This ESRC framework for research ethics sets out good practice for social science research, detailing our principles and expectations from researchers, research organisations (ROs) and research ethics committees (RECs).
This guidance should be observed by ESRC-funded researchers and ROs, and may be useful to other research-related audiences. It is complementary to the policy and guidelines for good research conduct, the Universities UK concordat to support research integrity and relevant guidance of professional societies and disciplinary bodies.
New situations constantly emerge in the social science arena which require creative approaches to ethics issues. This framework offers general guidance together with useful case studies.
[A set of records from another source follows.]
Computed properties of WAu3Ni (C2/c)

This crystal was derived from MoPt3Ni (C2/c) by replacing Pt by Au, then replacing Mo by W.

r2SCAN: meta-GGA DFT (VASP), gave the structure
PBEsol: plane-wave DFT (VASP), relaxed for itself
PET-OMat-S: machine-learned potential, relaxed for itself
N12: plane-wave DFT (VASP), at the r2SCAN geometry

Computing times, on virtual CPUs of a shared Intel Xeon server
Method | k-points | One run
r2SCAN (VASP) | 7×7×6 | not given
r2SCAN (GPAW) | 7×7×6 | 10 min on 8 CPUs
PBEsol (VASP) | 7×7×6 | not given
N12 (VASP) | 7×7×6 | not given
PET-OMat-S | n/a | under 1 s on 1 CPU
One run is the wall time to compute the 10-atom cell from scratch, at fixed geometry with those k-points, plus any analysis of its bands, orbitals and charges, which differs between methods.

A machine-learned potential finds that this structure, once disturbed, distorts and gains at least 39 meV per atom. The properties listed below are for a state with no moment on Ni. N12 is a nonseparable gradient functional of the Minnesota family, fitted to molecules and solids. The density of states is a broadened average over interpolated bands, and can be 20% or more from the value at the Fermi level itself.

data_WAu3Ni
_symmetry_space_group_name_H-M 'C2/c'
_symmetry_Int_Tables_number 15
_cell_length_a 4.859
_cell_length_b 13.863
_cell_length_c 4.856
_cell_angle_alpha 90
_cell_angle_beta 105.68
_cell_angle_gamma 90
loop_
_atom_site_label
_atom_site_fract_x
_atom_site_fract_y
_atom_site_fract_z
Ni1 0 0.6627 0.25
W1 0 0.1556 0.75
Au1 0 0.4455 0.25
Au2 0 0.2484 0.25
Au3 0 0.051 0.25

Property | Method and value
Formation energy (eV/atom) | r2SCAN gives 0.352, PBEsol gives 0.272, PET-OMat-S gives 0.287
Volume per atom (Å³) | r2SCAN gives 15.75, PBEsol gives 15.37, PET-OMat-S gives 16.04
Density of states at E_F (states/eV per atom) | r2SCAN gives 0.65, PBEsol gives 0.70, N12 gives 0.72

It has no band gap in r2SCAN, and the states at the Fermi level are mainly W d and Ni d.

At 0 K, PET-OMat-S finds it unstable, with imaginary vibration at the zone centre (down to 50i cm⁻¹). In r2SCAN it is unstable against its elements.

Crystal record: MnCo3Ni12 (P4/mmm)

The starting structure is a calculated one from the Alexandria database (agm005897025).

The DFT code relaxed the cell in PBEsol, with the DFT code's soft PAW datasets, plane waves to 420 eV, Gaussian smearing of 0.1 eV. That geometry also served for the hybrid HSE06. A copy was also relaxed with the machine-learned potential PET-OMat-S.

Computing times, on virtual CPUs of a shared AMD EPYC server
Method | k-points | One run
PBEsol | 10×10×3 | 1.9 min on 2 CPUs
r2SCAN | 10×10×3 | 91 s on 2 CPUs
HSE06 | 10×10×3 | 2.5 min on 16 CPUs
HISS | 10×10×3 | 2 min on 16 CPUs
PET-OMat-S | n/a | under 1 s on 1 CPU
PBEsol+DMFT (w2dynamics) | 10×10×2 | not given
One run is the wall time to compute the 16-atom cell from scratch, at fixed geometry with those k-points, plus any analysis of its bands, orbitals and charges, which differs between methods. DMFT's k-points and times are for primitive cells, which can have fewer atoms, and one run covers its bands and all the iterations of its loop.

The formation energy's elemental references include antiferromagnetic fcc Mn. HSE06 tends to make a metal's bands too wide and its moments too large, so a GGA is often nearer to measurement. The spins were started parallel, and another order may lie lower.

data_MnCo3Ni12
_symmetry_space_group_name_H-M 'P4/mmm'
_symmetry_Int_Tables_number 123
_cell_length_a 3.475
_cell_length_b 3.475
_cell_length_c 13.935
_cell_angle_alpha 90
_cell_angle_beta 90
_cell_angle_gamma 90
loop_
_atom_site_label
_atom_site_fract_x
_atom_site_fract_y
_atom_site_fract_z
Mn1 0 0 0
Co1 0 0 0.5
Co2 0 0 0.2521
Ni1 0.5 0.5 0
Ni2 0.5 0.5 0.5
Ni3 0.5 0.5 0.2519
Ni4 0 0.5 0.1286
Ni5 0 0.5 0.376

Property | Method and value
Formation energy (eV/atom) | PBEsol gives −0.009, PET-OMat-S gives −0.022
Spin moment per atom (μB) | PBEsol gives 1.01, HSE06 gives 1.21
Volume per atom (Å³) | PBEsol gives 10.52, PET-OMat-S gives 10.93
Bulk modulus (GPa) | PET-OMat-S gives 186

It has no band gap in PBEsol, and the states at the Fermi level are mainly Ni d and Co d. It has none in HSE06 or HISS either. Dynamical mean-field theory (PBEsol+DMFT in w2dynamics; U = 7.3 eV and J = 0.88 eV on Co d; U = 6 eV and J = 0.76 eV on Mn d; U = 8.5 eV and J = 0.93 eV on Ni d) describes the paramagnet at 600 K. Such results depend on U and J. The paramagnet is a metal whose carriers scatter off the localised d electrons of Mn, so no mass enhancement is given. It has unscreened d moments of up to 3.4 μB.

At 0 K, PET-OMat-S finds no imaginary vibration in a supercell of 64 atoms.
Monoclinic BaCrSiO5 from first principles

The starting structure is that of CaSnSiO5 (C2/c), with Sn replaced by Cr, and Ca replaced by Ba.

VASP relaxed the atoms and the lattice in PBE+U, with PBE PAW potentials (O, Si, Cr_pv, Ba_sv_GW), a 520 eV cutoff, Gaussian smearing of 0.05 eV, U = 3.7 eV on Cr d and 4×4×4 k-points along the computed cell's own vectors. r2SCAN was run once at that geometry, with no U, from the same starting spins. Its potential for Cr has the 3p shell in the core. The spins are collinear and spin–orbit coupling is left out, so no moment has an orbital part. An atom's moment is the part within a sphere round it, so the atoms' moments needn't add up to the cell's. In a test, such moments on V to Ni lay typically 0.2 to 0.4 μB from measured ordered moments. In a test, a search of spin orders like the one below ended with antiparallel spins for three in four known antiferromagnets, and with parallel ones for seven in eight ferromagnets.

Computing times, on virtual CPUs of a shared server
Method | k-points | Work | Runs | Total CPU time
PBE+U (VASP) | 4×4×4 | 1 cell of 16 atoms, relaxed | 3 | 76 min
r2SCAN (VASP) | 4×4×4 | 1 cell of 16 atoms, fixed geometry | 1 | 28 min
A total includes any relaxation, mostly from another method's geometry, and further runs for band edges, spin states, other properties or references, whose cells and meshes can differ.

The PBE+U formation energy is against the pure elements, each relaxed by the same method but with no U on Cr. It includes the fitted corrections of Wang et al. (2021) that the Materials Project uses: −0.687 eV for each O and −1.999 eV for each Cr. In a test on known compounds, such values lay typically 0.05 eV per atom from measured enthalpies, and over 0.18 in one case of ten. It doesn't show whether the crystal is stable against other compounds.

Property | Method and value
Net spin moment of the 16-atom cell | PBE+U gives 4.00 μB, r2SCAN gives 4.00 μB
Formation energy | PBE+U gives −2.819 eV/atom
Volume | PBE+U gives 13.01 Å³ per atom

In PBE+U the state given has parallel spins, and a gap at the computed k-points. Its spins started with sizes of 4 μB on Cr. The crystal was first relaxed from a start with parallel spins, and one other pattern of signs was then tried at that geometry. The first state is the one given. The other had antiparallel spins that cancel, and lay 156 meV per atom of Cr above it. An order that wasn't tried may lie lower. The relaxation kept the symmetry of the atoms and their starting spins. Any distortions of under 0.02 Å were then averaged out.

The crystal is monoclinic, C2/c (No. 15), with a = 6.892 Å, b = 9.190 Å, c = 7.165 Å, β = 113.5°. These and the sites are of the conventional cell, and the computed one has 16 atoms.

Element | Site | Position | Spin moment in PBE+U (μB) | Spin moment in r2SCAN (μB)
O | 8f | 0.0865, 0.7030, 0.1091 | −0.02 | 0.00
O | 8f | 0.3085, 0.4167, 0.1024 | −0.02 | 0.00
O | 4e | 0, 0.4543, 1/4 | −0.33 | −0.25
Si | 4e | 0, 0.1932, 3/4 | 0.00 | 0.00
Cr | 4b | 0, 1/2, 0 | 2.41 | 2.22
Ba | 4e | 0, 0.1641, 1/4 | −0.01 | 0.00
Computed properties of Hf5Al (P-62m)

This crystal was modelled from Ti5Al (P-62m) by replacing Ti by Hf.

VASP relaxed the cell in r2SCAN, with PBE PAW potentials (Al, Hf_pv), a 450 eV cutoff, Gaussian smearing of 0.1 eV. That geometry also served for the hybrid HSE06 (VASP). A copy was also relaxed with PBEsol (VASP) and the machine-learned potential PET-MAD-S 1.6.

Computing times, on virtual CPUs of a shared Intel Xeon server
Method | k-points | One run
r2SCAN (VASP) | 9×9×9 | not given
r2SCAN (GPAW) | 9×9×9 | 2.2 min on 8 CPUs
PBEsol (VASP) | 9×9×9 | not given
revTPSS (VASP) | 9×9×9 | not given
OFR2 (VASP) | 9×9×9 | not given
HSE06 (VASP) | 8×8×8 | not given
HSE12s (VASP) | 8×8×8 | not given
PET-MAD-S 1.6 | n/a | under 1 s on 1 CPU
One run is the wall time to compute the 6-atom cell from scratch, at fixed geometry with those k-points, plus any analysis of its bands, orbitals and charges, which differs between methods. HSE06 (VASP) takes its exact exchange from every second k-point along each axis.

HSE06 tends to make a metal's bands too wide and its moments too large, so a GGA is often nearer to measurement. The density of states is a broadened average over interpolated bands, and can be 20% or more from the value at the Fermi level itself.

The crystal is hexagonal (P-62m). Its primitive cell in JSON:
{"lattice_angstrom": [[5.4238, 0.0, 0.0], [-2.7119, 4.6972, 0.0], [0.0, 0.0, 4.9571]], "species": ["Al", "Hf", "Hf", "Hf", "Hf", "Hf"], "fractional": [[0.0, 0.0, 0.0], [0.6667, 0.3333, 0.0], [0.3333, 0.6667, 0.0], [0.0, 0.6794, 0.5], [0.6794, 0.0, 0.5], [0.3206, 0.3206, 0.5]]}

Property | Method and value
Formation energy (eV/atom) | r2SCAN gives −0.124, PBEsol gives −0.122, PET-MAD-S 1.6 gives −0.111
Volume per atom (Å³) | r2SCAN gives 21.05, PBEsol gives 20.50, PET-MAD-S 1.6 gives 21.31
Bulk modulus (GPa) | PET-MAD-S 1.6 gives 92
Density of states at E_F (states/eV per atom) | r2SCAN gives 0.62, HSE06 gives 0.45, PBEsol gives 0.67
Highest phonon at Γ (cm⁻¹) | PBEsol gives 263, PET-MAD-S 1.6 gives 230

It has no band gap in r2SCAN, and the states at the Fermi level are mainly Hf d. It has none in HSE06 or HSE12s either.

At 0 K, PBEsol finds no imaginary vibration at the zone centre.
Computed properties of PbCdSTe (Pmm2)

PbCdSTe was derived from PbSnSTe (Pmm2; itself made from PbS by substitution) by replacing Sn by Cd.

Structure relaxed by PBEsol in a DFT program. Relaxed separately: the machine-learned potential PET-OMAD-S.

Computing times, on virtual CPUs of a shared Intel Xeon (Granite Rapids) server
Method | k-points | One run
PBEsol | 9×6×9 | 93 s on 1 CPU
PET-OMAD-S | n/a | under 1 s on 1 CPU
One run is the wall time to compute the 4-atom cell from scratch, at fixed geometry with those k-points, plus any analysis of its bands, orbitals and charges, which differs between methods.

A machine-learned potential finds that this structure, once disturbed, distorts and gains at least 60 meV per atom. The relaxed crystal lies within 0.1 Å of the higher symmetry P4/mmm. In a test of crystals so near a higher symmetry, about one in twenty had stopped over 1 meV per atom short of its minimum. The density of states is a broadened average over interpolated bands, and can be 20% or more from the value at the Fermi level itself. The orbitals' densities at the program's own Fermi level add up to more than the PBEsol density of states. Two such values in three are over 10% too low, and some by half. The formation energy's elemental references include the S8 molecule. The Fermi velocity is from interpolated bands, which at times puts it 10 to 20% too low.

Property | Method and value
Formation energy (eV/atom) | PBEsol gives −0.353, PET-OMAD-S gives −0.351
Volume per atom (Å³) | PBEsol gives 26.55, PET-OMAD-S gives 26.70
Density of states at E_F (states/eV per atom) | PBEsol gives 0.21
Highest phonon at Γ (cm⁻¹) | PBEsol gives 123, PET-OMAD-S gives 120
Mean Fermi velocity (10⁵ m/s) | PBEsol gives 5.7

It has no band gap in PBEsol.

At 0 K, PBEsol finds it unstable, with imaginary vibration at the zone centre (down to 90i cm⁻¹).

The crystal is orthorhombic (Pmm2). Its primitive cell in fractional coordinates:
a, b, c = 4.161, 6.136, 4.16 Å; α, β, γ = 90°, 90°, 90°
S 0 0.5 0.2494
Cd 0 0 0.2492
Te 0.5 0 0.749
Pb 0.5 0.5 0.7525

CdAl4Sb4Se (R3m)

This crystal was built from CdAl4Sb4S (R3m; itself a constructed crystal) by replacing S by Se.

How was it computed?
We optimised the atoms and lattice with plane-wave HSE06 in VASP, keeping the symmetry. For comparison we relaxed it with r2SCAN (VASP) and the machine-learned potential SevenNet-0.

Computing times, on virtual CPUs of a shared Intel Xeon server
Method | k-points | One run
HSE06 (VASP) | 4×4×4 | 12 min on 16 CPUs
r2SCAN (VASP) | 6×6×6 | 3.5 min on 2 CPUs
mTASK (VASP) | 6×6×6 | 6.1 min on 1 CPU
SevenNet-0 | n/a | under 1 s on 1 CPU
One run is the wall time to compute the 10-atom cell from scratch, at fixed geometry with those k-points, plus any analysis of its bands, orbitals and charges, which differs between methods. Semilocal runs correct the energies, forces and stresses of HSE06 (VASP) for a coarse k-mesh, and a single run's time leaves them out.

Spin-orbit coupling is left out of the properties listed below, though the crystal holds Sb. The HSE06 k-mesh is coarse, which can put its gap about 0.05 eV off.

Where are the atoms?
{"space_group": "R3m (No. 160, hexagonal axes)", "abc_angstrom": [4.36, 4.36, 53.347], "angles": [90, 90, 120], "sites": [["Al", "3a", 0, 0, 0.1961], ["Al", "3a", 0, 0, 0.3959], ["Al", "3a", 0, 0, 0.5962], ["Al", "3a", 0, 0, 0.7959], ["Se", "3a", 0, 0, 0.3507], ["Cd", "3a", 0, 0, 0.998], ["Sb", "3a", 0, 0, 0.1458], ["Sb", "3a", 0, 0, 0.546], ["Sb", "3a", 0, 0, 0.7457], ["Sb", "3a", 0, 0, 0.946]]}

What does the calculation predict?
Property | Method and value
Band gap (eV) | HSE06 gives 1.52, r2SCAN gives 1.20
Formation energy (eV/atom) | HSE06 gives −0.390, r2SCAN gives −0.367, SevenNet-0 gives −0.291
Volume per atom (Å³) | HSE06 gives 29.27, r2SCAN gives 29.40, SevenNet-0 gives 30.05
Bulk modulus (GPa) | SevenNet-0 gives 48

In HSE06 the gap is direct; the valence edge is mainly Sb p. mTASK in the program VASP disagrees on the band gap, giving 2.16 eV. Local-orbital LDA in the program SIESTA disagrees on the band gap, giving 0.73 eV. mBJ in the program VASP has no result, as it failed a test of convergence.

What is known of its stability?
At 0 K, SevenNet-0 finds no imaginary vibration in a supercell of 40 atoms.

It cannot replace the need for self-critical, imaginative and responsible ethical reflection about issues which may arise in the course of research, but it can help guide and illustrate how to proceed.
The six principles of ethical research
Our six key principles for ethical research are:
- research should aim to maximise benefit for individuals and society and minimise risk and harm
- the rights and dignity of individuals and groups should be respected
- wherever possible, participation should be voluntary and appropriately informed
- research should be conducted with integrity and transparency
- lines of responsibility and accountability should be clearly defined
- independence of research should be maintained and where conflicts of interest cannot be avoided they should be made explicit.
Researchers, ROs and RECs should consider ethics issues throughout the lifecycle of a research project and promote a culture of ethical reflection, debate and mutual learning. The lifecycle of research includes the planning and research design stage, the period of funding for the project, and all activities that relate to the project up to,and including, the time when funding has ended. This includes knowledge exchange and impact activities, the dissemination process – including reporting and publication – and the archiving, future use, sharing and linking of data.
Ethics in practice
Ethics issues are best understood within the context of specific research projects, and we encourage the research community to share guidance, experience and solutions to ethics dilemmas to facilitate innovative research. Our ethics case studies highlight some ethics issues encountered by our funded researchers. We welcome suggestions for case studies to add to our portfolio.